Regardless of what your class is specifically focusing on, what's the main goal you have for your students?
I have two mains goals, a practical one and a philosophical one. On a practical level, I aim to give my students a toolbox they can use to improve their own work. It might be a framework, a series of questions, or a memorable passage that changes the way they think about a particular skill. On a philosophical level, I try to empower my students to develop their own goals for their writing—and to show them that these goals are achievable.
What are goals you have for yourself? These could be teaching goals, writing goals, career goals, community goals, etc.
As a queer writer, I’m always looking for ways to help diversify our bookshelves. That means writing fiction that is as diverse as our readers and working to empower other writers. Other than that, I have a few fun things I want to accomplish, like writing a novel about Mary Shelley and giving a reading at the Strand and City Lights Books.
What have been some of your own favorite educational experiences?
Every time I read something, it’s an educational experience.
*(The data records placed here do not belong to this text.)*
First-principles data

A two-dimensional structure of W2MoS4Te2 (space group Cm) (2-layer-thick film) was studied in DFT (LDA) (remark: doubtful), where its electron effective mass m* equals 0.61 m₀.
H_i^0 in Au7Bi (space group Fm-3m) (32-atom supercell, Au-rich conditions) was studied in hybrid DFT (HSE06) (remark: doubtful: it includes the strain energy of another functional's geometry), where its formation enthalpy equals 0.81 eV.
Nb2W3Mo6 (space group C2/m) was studied in PET-OMAD-S (machine-learned potential), where its arithmetic mean of the Voigt and Reuss shear moduli equals 89.19 GPa, its E_VRH equals 238.9 GPa, its Poisson's ratio (Voigt–Reuss–Hill average) equals 0.339, its longitudinal acoustic velocity (polycrystalline average) equals 5.401 km/s, its vt (polycrystal) equals 2.665 km/s and its ΘD (elastic) equals 355.1 K.
the (100) LaCo2AsN surface (space group Cmcm) (slab thickness = 5.6 Å) was studied in WC (remark: doubtful: it includes the strain energy of another functional's geometry), where its surface formation energy equals 1.79 J m-2.
Within hybrid DFT (HSE06), ordered Cd0.5Zn0.5O (space group Cmmm) is found to have a computed largest spacing between adjacent energy levels near the Fermi level of 1.575 eV and a computed energy gap between occupied and unoccupied states of 1.575 eV.
MoCr4 (space group I4/m) was studied in DFT (r2SCAN), where its atomic volume equals 12.3 Å³ per atom.
Within DFT (r2SCAN), CaCoTeO6 (space group P312) (remark: doubtful) is found to have a density of electronic states g(E) within roughly 0.4 eV on either side of the Fermi level of 0.205 states/eV per atom.
Within r2SCAN+D3(BJ)-ATM+SOC, the (001) surface of Sc3Se (space group Cmcm) (16.9 Å film) is found to have a surface formation energy of 1.68 J m-2.
Within DFT (LDA), Sb_i^0 in ordered InP0.25As0.5Sb0.25 (space group P-4m2) (32-atom host supercell, chemical potentials taken from the elemental phases) (remark: doubtful: it includes the strain energy of another functional's geometry) is found to have a formation enthalpy of 2.49 eV.
Within DFT (PBEsol), V_Ti^0 in Ti2NbSn (space group Fm-3m) (32-atom host supercell, chemical potentials taken from the elemental phases) is found to have a formation enthalpy of 2.08 eV.
V_Sc^0 (site 2 of 4) in ordered Sc0.875Ga0.125N (space group C2/m) (periodic cell with 32 atoms) was studied in HISS (remark: doubtful: the moment doesn't fit the electron count, so bands are partly filled on this k-mesh), where its computed largest spacing between adjacent energy levels near the Fermi level equals 1.099 eV, its computed energy gap between occupied and unoccupied states equals 0.000 eV, its M_tot per cell equals 2.25 μ_B and its maximum site-projected spin moment equals 0.625 μ_B.
Within DFT (PBEsol), a neutral Mg vacancy in Sr2Mg2SiGe (space group P4mm) (24-atom cell, from the pure elements) is found to have a formation enthalpy of 1.89 eV.
the (010) La2NiSb surface (space group Pnma) (slab thickness = 11.2 Å) was studied in HSE12s, where its density of electronic states g(E) within roughly 0.2 eV on either side of the Fermi level equals 0.670 states/eV per atom.
Ge_S (site 1 of 3) in monoclinic Ga2S3 (1 in every 24 substituted) was studied in r2SCAN+rVV10, where its computed largest spacing between adjacent energy levels near the Fermi level equals 1.125 eV and its computed energy gap between occupied and unoccupied states equals 0.778 eV. When undoped Ga2S3 (α, monoclinic, Cc) is measured, the optical gap is 3.44 eV.
O_i^0 in Cs2Li2HfSe4 (space group C222) (36-atom host supercell, chemical potentials taken from the elemental phases) was studied in TM (remark: doubtful: it includes the strain energy of another functional's geometry), where its formation enthalpy equals -1.59 eV.
Within rVV10, ordered HfTe1.5Se1.5 (space group Pm) is found to have an avg. distance from Te to its 4 NNs of 2.951 Å and an avg. distance from Se to its 4 NNs of 2.859 Å.
Within DFT (PBEsol), ordered Y4In0.5Ga1.5O (space group Pm) is found to have a heat of formation of -1.22 eV atom⁻¹.
Within hybrid DFT (HSE06), Nb2Co3Cu (space group Ama2) is found to have a total magnetic moment per atom of 1.10 μ_B/atom.
Within HLE17, Nb4CoRu3Al2 (space group C2) is found to have a density of electronic states g(E) within roughly 0.4 eV on either side of the Fermi level of 0.941 states/eV per atom.
Within DFT (r2SCAN), C_N (next to 3 V and 3 Zr) in ZrTiVN3 (space group P3m1) (dopant: C, 16.7%) is found to have an a of 3.078 Å, a c-axis lattice parameter of 7.448 Å, an average bond length at the dopant site (6 nearest neighbors) of 2.163 Å and a change in average atomic volume of 1.079 %.
Sc3TiNi3Pd (space group C2/c) was studied in PET-OMat-S (machine-learned potential), where its K0 equals 114 GPa.
A (001) slab of HfCrP (around 8 angstroms thick, outermost hafnium swapped out for zirconium) was studied in DFT (LDA), where its work function Φ equals 4.04 eV.
Within OFR2, Se_P in Pa3P4 (space group I-43d) (1 in every 16 substituted) (remark: doubtful: it includes the strain energy of another functional's geometry) is found to have a substitution energy E_sub of -0.19 eV.
Within hybrid DFT (HSE06), the (100) CuNiO2 surface (space group C2/m) (slab thickness = 7.2 Å) (remark: doubtful) is found to have a maximum site-projected spin moment of 1.658 μ_B.
the (100) LaRhSi2 surface (space group P21/m) (slab thickness = 8.8 Å) was studied in DFT (r2SCAN), where its nearest-neighbor distance averaged over all atoms equals 2.559 Å, its z_max − z_min of the slab's atomic positions equals 7.707 Å and its separation of the closest pair of atoms equals 2.287 Å.
Within DFT (r2SCAN), In_Ga^0 in ordered In0.25Ga0.25Al0.5P (space group Pmm2) (64-atom host supercell, chemical potentials taken from the elemental phases) is found to have a formation enthalpy of 0.39 eV.
Zn_Co in TlCoF6 (space group R-3) (1 in every 4 substituted) was studied in hybrid DFT (HSE06), where its density of electronic states g(E) within roughly 0.4 eV on either side of the Fermi level equals 0.140 states/eV per atom, its spin polarization P close to the Fermi level equals 83.92 %, its M_tot per cell equals 11 μ_B and its maximum site-projected spin moment equals 3.183 μ_B.
MgZr3Ru4 (space group C2/m) was studied in SOGGA, where its density of electronic states g(E) within roughly 0.4 eV on either side of the Fermi level equals 0.560 states/eV per atom.
Si_Ga^0 in Ca2Ir2GaSi (space group P4mm) (24-atom host supercell, chemical potentials taken from the elemental phases) was studied in OFR2 (remark: doubtful: it includes the strain energy of another functional's geometry), where its formation enthalpy equals -0.46 eV.
AlVO4 (space group F-43m) was studied in DFT (LDA) (remark: doubtful: it includes the strain energy of another functional's geometry), where its heat of formation equals -2.80 eV atom⁻¹.
Within HLE16, the (11-20) ordered Sn0.2Ge0.8S0.2Se0.8 surface (space group R3m) (slab thickness = 7.9 Å) is found to have an IP of 6.04 eV.
Within N12, V_La^0 in La2Ag3Cu2 (space group C2/m) (periodic cell with 28 atoms) is found to have a density of electronic states g(E) within roughly 0.4 eV on either side of the Fermi level of 0.683 states/eV per atom.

RPBE//PBE0-D3(BJ) run on gas-phase reaction Nb((CH3)3CN)(N(CH3)2)3 → NbH((CH3)3CN)(N(CH3)2)2 + CH3NCH2 (remark: not checked against measurements) finished: molar reaction enthalpy at 298 K = 130.7 kJ mol⁻¹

My favorite experiences leave me wondering how a writer pulled something off and eager to reverse-engineer their methods.
In the classroom, my favorite experience actually had nothing to do with creative writing. I took a required course in statistics, a class that I’d dreaded and expected to fail. To my shock, the instructor began the course by telling us that this was a writing class. Statistics, she explained, is just another form of storytelling. If you learn to close read quantitative data, you can uncover the stories behind the numbers. The class completely transformed the way I see the world.
To you personally, what is the most important part of the literary arts?
When I was a kid, I was obsessed with A Series of Unfortunate Events. Those books provided something I needed at a time when I could not have articulated that need. As an adult, I had the extreme pleasure of sharing my debut novel The Ventriloquists with Daniel Handler, whose lovely book Bottle Grove came out the same day as mine. We ended up reading each other’s work almost simultaneously, and he was kind enough to send me a note to say he enjoyed the novel.
Is there a word for that? (Probably in German). Or is there a word for the feeling I get when a young aspiring writer tells me that my book inspired them to keep going? Or when a shy dad comes up to me after a reading and tells me he’s buying my book for his queer teen? Or when queer readers get excited that my characters look like them? All of that—that’s why I write.